Opaido · Wiki · Statutory deductions

Statutory deduction

Last updated 2026-06-27

A statutory deduction is one the law requires from pay - PAYE and the employee's UIF - as opposed to a voluntary deduction the employee agrees to.

A statutory deduction is an amount the law obliges an employer to withhold from an employee's pay and account for. It is compulsory, unlike a voluntary deduction such as a savings amount or a loan repayment that the employee opts into.

What it means

The core statutory deductions on a payslip are PAYE and the employee's 1% UIF contribution.
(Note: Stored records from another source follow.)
Mo3WReS9Te (Cm) by r²SCAN (remark: doubtful: it includes the strain energy of another functional's geometry) → Mo$_{4}$ReS$_{9}$Te–W$_{4}$ReS$_{9}$Te mixing energy (Cm endmembers as reference) -4.100 meV atom⁻¹
monoclinic MoReS$_{9}$TeW$_{3}$ (Cm) by HSEsol (remark: doubtful: it includes the strain energy of another functional's geometry) → Mo$_{4}$ReS$_{9}$Te–W$_{4}$ReS$_{9}$Te mixing energy (Cm endmembers as reference) 1.499 meV atom⁻¹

DFT results

At the r2SCAN meta-GGA level, an O atom (bonded to 1 In, 2 Ga and 1 Zn; 2.99 Å from the defect) at an O vacancy holding one H (charge +1; as H on metal; the missing O was bonded to 3 Ga; nearest metals Ga at 1.6 Å, Ga at 2.1 Å, Ga at 2.7 Å, Ga at 2.8 Å and In at 3.3 Å) in amorphous InGaZnO₄ cooled from the melt at 3 K/ps (remark: such values missed their lab check; a learned potential made the glass; includes a lasting rearrangement of the glass) shows a ¹⁷O C_Q of -2.42 MHz and an asymmetry η_Q of the quadrupole coupling tensor of 0.82.

At the LAK on r2SCAN geometries level, an O atom (bonded to 1 In, 1 Ga and 2 Zn at 1.83 to 2.31 Å) in amorphous indium gallium zinc oxide with an atomic ratio of In:Ga:Zn = 5:1:3 (undefected host, quenched structure no. 4) (remark: such values missed their lab check; a learned potential made the glass) shows a ¹⁷O C_Q of 2.48 MHz.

Calculated properties

NaAgS (Cmme) by TM (remark: doubtful: it relaxed to a cell whose proportions differ from the given one's by over 8%) => hole mass (harmonic mean over directions) 0.695 m_e
L10 VPt by vdW-DF2 => volume 15.4 Å³/atom; vs experiment: volume 14.08 Å³/atom (diffraction)
BeHf (Cmcm) by v2-sregTM => density of states within about 0.2 eV of the Fermi level 1.091 states/eV per atom, mean Fermi velocity 2.824 10⁵ m/s
BaSnHgO2Cl2 (Cm), on the lattice of SnPbHgO2Cl2 by PBEsol => lowest optical phonon at the zone centre (negative if imaginary) 64.74 cm⁻¹, mean electronic relative permittivity 4.856, long-wavelength refractive index (mean over directions) 2.204
Ta4Mo3 (I4/mmm) by PBEsol => density of states within about 0.2 eV of the Fermi level 0.791 states/eV per atom, shear modulus (Hill average) 72.57 GPa, Young's modulus (Hill average) 197.7 GPa, elastic constant C11 378.2 GPa, elastic constant C12 169.3 GPa, elastic constant C13 171.6 GPa
Ti2Li (I4/mmm), same cell size and shape as Ti2Ag by r2SCAN (remark: without LO-TO splitting) => highest zone-center phonon frequency 404 cm-1
vanadium(V) fluoride (P4/n) by HSE06+D3 (remark: without LO-TO splitting) => highest zone-center phonon frequency 828 cm-1
Al4P3As (Amm2) by optPBE-vdW => lowest optical phonon at the zone centre (negative if imaginary) 88.40 cm⁻¹
Ba2Ir2Zn (Immm) by HSE03 => density of states within about 0.2 eV of the Fermi level 0.617 states/eV per atom
BiSbSe2Te (P21/m), at 3 GPa by optB88-vdW => volume 29.3 Å³/atom
CsSrAs (P4/nmm) by BEEF-vdW => volume 43.2 Å³/atom
Mg3Pd2CuGa3 (P-62m) by PBEsol => lowest optical phonon at the zone centre (negative if imaginary) 99.42 cm⁻¹, resistivity from phonons at 300 K (in the basal plane) 14.78 μΩ cm, resistivity from phonons at 300 K (along c) 15.80 μΩ cm, electron-phonon coupling constant λ 0.450, electrons' mean free path at 300 K 9.217 nm
MgCd2HgTe4 (P3m1) by PBEsol (remark: doubtful: two programs disagree under PBEsol) => lattice thermal conductivity along the c axis at 300 K 1.825 W/(m K)
KAgSiF6 (P312), same cell size and shape as RbAgSiF6 by HSE06+BSE => binding energy of the lowest direct exciton 3.221 eV
Ba2Mg3Si (R-3m) by HSEsol => computed band gap 0.00 eV
mercury oxide (P3_221) by SevenNet-0+D3(BJ) (machine-learned potential) => lowest optical phonon at the zone centre (negative if imaginary) 40.45 cm⁻¹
Computed values

According to TASK, an isolated sheet of Th₂S₂SeH₂ (space group R-3m) (1 layer thick) has a harmonic average of the effective mass of holes over crystal directions of 1.043 m_0.
According to r2SCAN+rVV10, Sc₄Se₃STe₂ (space group Cm) has a harmonic average of the effective mass of holes over crystal directions of 0.496 m_0 and an enthalpy of mixing ΔH_mix from the R3m end members Sc₂Se₂Te and Sc₂S₂Te of 5.606 meV atom⁻¹.
At the GGA-PBEsol level, Ga4AlN3P2 (space group C2) shows a harmonic average of the effective mass of holes over crystal directions of 0.329 m_0, a G_VRH of 74.32 GPa, a Hill Young's modulus EH of 188.0 GPa, a Poisson's ratio from the Hill-averaged bulk and shear moduli of 0.265 and an estimated Vickers hardness (empirical correlation) of 11.22 GPa.
According to LDA, GaCl (space group C2/m) has a harmonic average of the effective mass of holes over crystal directions of 0.129 m_0.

DFT results

Q: What does HISS give for a (100)-oriented surface of SnTiZr in I4/mmm, No. 139 (7.9 Å thick layer) (remark: doubtful: it includes the strain energy of another functional's geometry)?
A: The surface formation energy is 2.0 J/m^2.

Task: estimate the r2SCAN meta-GGA result for a (11-20)-oriented surface of CrF6MgRb in P312, No. 149 (10.5 Å thick layer).
Answer: surface formation energy 0.7 J/m^2

Task: estimate the SevenNet-l3i5 (machine-learned potential) result for the (10-10) surface of Y2HfN3 in P-3m1 (8.6 Å film).
Answer: surface formation energy 1.8 J/m^2

Task: estimate the DFT (PBEsol) result for the (11-20) surface of Pb5Se2Te3 in R-3m (6.7 Å film).
Answer: surface formation energy 0.5 J/m^2

Q: What does HISS give for a (100)-oriented surface of Bi2CuU in P4/nmm, No. 129 (6.8 Å thick layer) (remark: not the ground state; doubtful: it includes the strain energy of another functional's geometry)?
A: The surface formation energy is 0.5 J/m^2.

Task: estimate the DFT (PBEsol) result for the (001) surface of Ti2TaGe6 in C222 (13.5 Å film).
Answer: surface formation energy 1.8 J/m^2

Q: What does DFT (PBEsol) give for the (10-11) surface of Ni2AuSn4 in R-3m (10.9 Å film)?
A: The surface formation energy is 0.9 J/m^2.

Q: What does DFT-LDA give for a (110)-oriented surface of B2 AlOs (6.4 Å thick layer)?
A: The surface formation energy is 2.8 J/m^2.

Q: What does HSE06 hybrid DFT give for a (10-10)-oriented surface of AlRuZr in P-62m, No. 189 (14.7 Å thick layer) (remark: doubtful: it includes the strain energy of another functional's geometry)?
A: The surface formation energy is 1.9 J/m^2.

Task: estimate the DFT-LDA result for a (11-20)-oriented surface of calcium metagermanate in R-3, No. 148 (10.3 Å thick layer) (remark: doubtful: it includes the strain energy of another functional's geometry).
Answer: surface formation energy 1.2 J/m^2

Task: estimate the HSEsol+SOC result for the (10-10) surface of Ta2AlC MAX phase in P63/mmc (5.3 Å film) (remark: doubtful: it includes the strain energy of another functional's geometry).
Answer: surface formation energy 3.1 J/m^2

Task: estimate the SevenNet-l3i5 (machine-learned potential) result for a (010)-oriented surface of MgS2TeZn2 in Imm2, No. 44 (10.2 Å thick layer).
Answer: surface formation energy 0.4 J/m^2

- rock-salt ScS in Fm-3m, (001) surface, 7.7 Å film: PBEsol surface formation energy 0.59 J m-2
- Ag3AsO4 in P-43n: PBE+D3 (remark: doubtful) electronic density of states near the Fermi level (within about 0.4 eV) 0.091 states/eV per atom
- HfMoN2 in P-6m2, #187, (11-20)-oriented surface, 3.6 Å thick: PBE E_vac − E_F 3.08 eV
- In2GaN3 in P3m1, #156: HSE06 (remark: doubtful) calculated largest energy gap near the Fermi level 0.954 eV
- hexagonal Na3Sb in P6_3/mmc, #194: HSE06@PBE calculated band gap E_g 0.96 eV [observed: band gap = 1.1 eV (hexagonal, n-type photocathode)]
- HfVS4 in P2/m, #10, ultrathin sheet, 1L: LDA electronic density of states near the Fermi level (within about 0.2 eV) 0.551 states/eV per atom, spin polarization near E_F 68.42 %, maximum atom-resolved spin moment 0.895 Bohr magnetons
- Y2Sc2AlN5 in Cm, #8: vdW-DF-cx (remark: doubtful: it includes the strain energy of another functional's geometry) formation energy per atom -2.00 eV/atom
- SrBr2 in Pnma, #62, (1 0 0)-oriented surface, 5.8 Å thick: PBEsol (remark: doubtful: it includes the strain energy of another functional's geometry) surface formation energy 0.15 J m-2
- In2AlGaO6 in R3: MACE-MPA-0 (machine-learned potential) average volume per atom 11.0 Å³ per atom
- 2H-WSSe, ultrathin sheet, 3L: PBE+D3(BJ) calculated band gap E_g 0.37 eV [observed: WSSe (P3m1): optical gap = 1.9 eV (film, 1 layer, 0 K, photoluminescence)]
- Hf2ZrTi2N5 in Imm2, #44: PBEsol formation energy per atom -1.94 eV/atom
- PtS2 in P-3m1, #164, ultrathin sheet, 1L: PBE+D3(BJ) (remark: doubtful) directionally averaged hole effective mass (harmonic mean) 1.509 m₀
- ilmenite-type MgSnO3, (0001)-oriented surface, 4.8 Å thick: PBE calculated band gap E_g 3.02 eV [observed: MgSnO3 (phase not stated): optical gap = 3.38 eV (film, direct allowed, spray-deposited from 1:1 Mg:Sn solution, annealed at 500 C, Tauc plot)]
- TiSiC2 in P6_3mc, #186: LDA calculated largest energy gap near the Fermi level 0.965 eV, calculated E_LUMO − E_HOMO 0.965 eV
- baddeleyite-type TiO2, Nb_Ti, Nb doping level: 25%: PBE calculated largest energy gap near the Fermi level 2.249 eV, calculated E_LUMO − E_HOMO 0.000 eV [observed: undoped TiO2 (phase not stated): band gap = 3.3 eV]
- GaAlN2 in P3m1, #156, (11-20)-oriented surface, 6.3 Å thick: vdW-DF conduction band minimum below the vacuum level 3.51 eV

{"formula": "aqueous cleavage of the Si-Si bond of Si(OSiH3)(SiH3)(OH)-SiH3 (a cluster model of silicon with oxygen) by water", "case": "neat H₂O, associative path, 3 added explicit H₂O", "xc": "ωB97M-V/C-PCM//B3LYP-D4", "remark": "this method missed its lab check", "Gibbs energy of the reactant complex relative to the separated reactants (25 °C) [kJ/mol]": 20.0, "Gibbs energy of the first intermediate relative to the separated reactants (adduct, 25 °C) [kJ/mol]": 93.9, "Gibbs energy of the second transition state relative to the separated reactants (Si-Si breaks, 25 °C) [kJ/mol]": 97.6, "Gibbs energy of the second intermediate relative to the separated reactants (with the bond broken and a new group on the center, 25 °C) [kJ/mol]": 80.1, "Gibbs energy of the product complex relative to the separated reactants (25 °C) [kJ/mol]": -99.2}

DFT results

Within PET-OMAD-S (machine-learned potential), rhombohedral Li<sub>2</sub>TaNbO<sub>6</sub> (R3) is found to have a cell volume per atom of 10.5 Å^3/atom. monoclinic AgInSTe (C2) (ordered, space group C2) was studied in DFT (PBE), where its cell volume per atom equals 29.7 Å^3/atom. orthorhombic YHfFe<sub>2</sub>Co<sub>2</sub> (Imm2) was studied in DFT (PBE), where its cell volume per atom equals 14.8 Å^3/atom. Cs3AuTe (P63/mmc, #194) (P = 4 GPa) was studied in DFT (PBEsol), where its cell volume per atom equals 43.5 Å^3/atom.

DFT results

With HSE06, we obtain for Ca7PbTi8O24 [I-4m2] a calculated band gap with spin-orbit coupling of 3.44 eV, a density of 4.63 g/cm³ and an energy above competing phases of 24 meV/atom. With HSE06, we obtain for Ca7CdZr12O32 [Cm] a calculated band gap with spin-orbit coupling of 5.38 eV. With r²SCANh, we obtain for Sr4Mg4HgCo3(PO4)8 [P1] a calculated band gap with spin-orbit coupling of 3.45 eV, a density of 4.24 g/cm³ and an energy above competing phases of 30 meV/atom. With HSE06, we obtain for In24SbAs7O56 [C2] a calculated band gap with spin-orbit coupling of 2.51 eV. With HSEsol, we obtain for Bi3AlTa12O36 [Cm] a calculated band gap with spin-orbit coupling of 4.36 eV, a density of 8.39 g/cm³ and an energy above competing phases of 73 meV/atom. Calculations on NaAg7Cd16Ga8S32 [Cm] with r²SCANh yield a calculated band gap with spin-orbit coupling of 2.29 eV, a density of 4.59 g/cm³ and an energy above competing phases of 1 meV/atom. Calculations on Ba8Ge7SiO24 [P1] with HSE06 yield a calculated band gap with spin-orbit coupling of 5.45 eV, a density of 4.91 g/cm³ and an energy above competing phases of 26 meV/atom. With HSEsol, we obtain for MgCd24Be5Se30 [C2] a calculated band gap with spin-orbit coupling of 1.75 eV, a density of 5.57 g/cm³ and an energy above competing phases of 19 meV/atom.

DFT results

- AgBa6S5 (P-3m1, trigonal): PBEsol bulk elastic modulus 40 GPa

Simulation summary

Hf0.5Zr0.5O2 (polar orthorhombic Pca2₁) doped with Pb on 6.25% of the cation sublattice and charge-balanced by vacancies on 3.12% of O sites, zero stress, single Hf15Zr15Pb2O62 SQS, single domain, axis 1 ∥ long axis, axis 3 ∥ P (fluorite reference) by LDA (remark: not checked against measurements) -> stiffness tensor element c44 85 GPa, stiffness tensor element c55 87 GPa, stiffness tensor element c66 111 GPa
ZrO2 (polar orthorhombic Pca2₁) doped with B on 6.25% of the cation sublattice and charge-balanced by vacancies on 1.56% of O sites, zero stress, single Zr30B2O63 SQS, single domain, axis 1 ∥ long axis, axis 3 ∥ P (fluorite reference) by PBEsol (remark: not checked against measurements) -> stiffness tensor element c44 67 GPa, stiffness tensor element c55 72 GPa, stiffness tensor element c66 102 GPa
ZrO2:(La,W) in the polar Pca2₁ phase, on 6.25% and 3.12% of cation sites respectively, zero stress, single Zr29La2WO64 SQS, single domain, axis 1 ∥ long axis, axis 3 ∥ P (fluorite reference) by PBEsol (remark: not checked against measurements) -> stiffness tensor element c44 77 GPa, stiffness tensor element c55 73 GPa, stiffness tensor element c66 107 GPa
polar orthorhombic (Pca21) Hf0.5Zr0.5O2 with Al on 6.25% of the cation sites and compensating vacancies on 1.56% of the O sites, (001) film at +2% biaxial strain, one quasi-random Hf15Zr15Al2O63 cell, single domain, axis 1 the long one and 3 along the polarization as counted from fluorite by r2SCAN+rVV10 (remark: not checked against measurements) -> stiffness tensor element c44 73 GPa, stiffness tensor element c55 30 GPa, stiffness tensor element c66 77 GPa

Calculated properties

According to ωB97M-V//r2SCAN+rVV10, 3-hexyne adsorbed on Si(100)-(2×1), with one OH and one H on each dimer, and every OH on the same side of the row (coverage 0.85 per nm², intact) (remark: not checked against measurements; at best metastable, as a reacted form is lower in r2SCAN+rVV10) has an adsorption energy (negative if bound) of -0.62 eV.

According to LAK on r2SCAN geometries, an O atom (bonded to 2 In and 1 Ga; to 3 In and 1 Ga without the defect; 1.84 Å from the defect) at interstitial H (charge +1; as a hydroxyl; nearest metals In at 2.4 Å, Ga at 2.7 Å, In at 2.7 Å, In at 2.8 Å and In at 2.9 Å) in amorphous In-Ga oxide (In:Ga = 3:1) (remark: such values missed their lab check; a learned potential made the glass) has a quadrupole coupling C_Q of ¹⁷O of -3.54 MHz.

According to transition-state theory on rev-vdW-DF2//r2SCAN+rVV10, the reaction [C4H9S]* + MoCp2H2 → H* + [C4H9S]MoH(C5H5)2 (MoCp2H2 = bis(cyclopentadienyl)dihydridomolybdenum) at a full inhibitor layer of butanethiol (bound by BuSH → C4H9S* + ½ H2; 5.9 per nm²) on clean (110) surface of molybdenum (1.54 nm² cell, gas at 10 Pa) (remark: not checked against measurements; a higher saddle may lie on the way; from a constrained structure, not a true saddle; other bonds change too; the top may be a constrained point on the way into the layer; with estimated vibrations) has a log10 of the rate constant of the reaction from the adsorbed state in s⁻¹ (250 °C) of -37.8.

At the r2SCAN-D4//ωB97X-D3(BJ) level, electron-impact ion-pair formation from gas-phase Si(SiH₃)F₃ producing SiF₃⁻ and SiH₃⁺ (remark: not checked against measurements) shows a thermochemical threshold energy at 0 K of 9.46 eV.

At the r2SCAN-D4/SMD//B3LYP-D4 level, In(OH)₂(H₂O)–NHIn(OH)₂(H₂O) + H₃O⁺(aq) (In–N acid hydrolysis, InN cluster model) (3 further explicit waters, etchant at 1 mol/L, hydrolysis) (remark: this method missed its lab check; includes the metal's uptake of water; the metal may hold too few waters; forms with a further bridge, which can be much lower, were left out) shows a Gibbs energy of the reactant complex relative to the separated reactants (25 °C) of -81.3 kJ/mol, a Gibbs energy of the transition state relative to the separated reactants (In-N breaks and 2 H transfers, 25 °C) of -8.9 kJ/mol and a Gibbs energy of the product complex relative to the separated reactants (25 °C) of -74.9 kJ/mol.

According to DFT (PBEsol), oxygen-deficient tetragonal HfO₂ (P42/nmc), 1.56% of O sites vacant with no charge compensation (clamped to the polar phase's (001) plane at -2% biaxial strain, in its own lowest orientation, Hf32O63 cell) (remark: not checked against measurements) has a shortest edge of the pseudocubic cell of 4.916 Å, a middle edge of the pseudocubic cell of 5.122 Å and a longest edge of the pseudocubic cell of 5.183 Å.

According to r2SCAN-D4//ωB97X-D3(BJ), the gas-phase dissociation AlMe2I → AlMe2 + I (remark: not checked against measurements) has a bond dissociation energy at 0 K of 3.70 eV.

At the DFT (r2SCAN) level, an O atom (bonded to 2 In and 1 Zn; to 3 In and 1 Zn without the defect; 2.62 Å from the defect) at an O vacancy (charge 0; the missing O was bonded to 4 In; nearest metals In at 2.1 Å, In at 2.2 Å, In at 2.6 Å, In at 2.7 Å and Zn at 3.3 Å) in amorphous oxide of In and Zn in the atomic ratio 5:1 (remark: such values missed their lab check; a learned potential made the glass; the structure isn't a minimum in HSE06) shows a quadrupole coupling C_Q of ¹⁷O of 3.53 MHz and a field-gradient asymmetry η of 0.52.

They are withheld whether or not the employee consents, and the employer pays them over to SARS. SDL is related but is an employer charge, not a deduction from the employee, and OID is funded entirely by the employer.

Where it fits in

Statutory deductions come off gross remuneration in the pay run and are declared on the monthly EMP201. Because the employer withholds them on SARS's behalf, it is liable for them even if it fails to deduct - which is why the calculation has to be right every period.

Key rules

  • Required by law, withheld regardless of the employee's consent.
  • PAYE and the employee's UIF are the main ones on a payslip.
  • SDL and OID are related statutory charges but are employer-funded, not employee deductions.
  • Declared on the EMP201, with the employer liable for any under-deduction.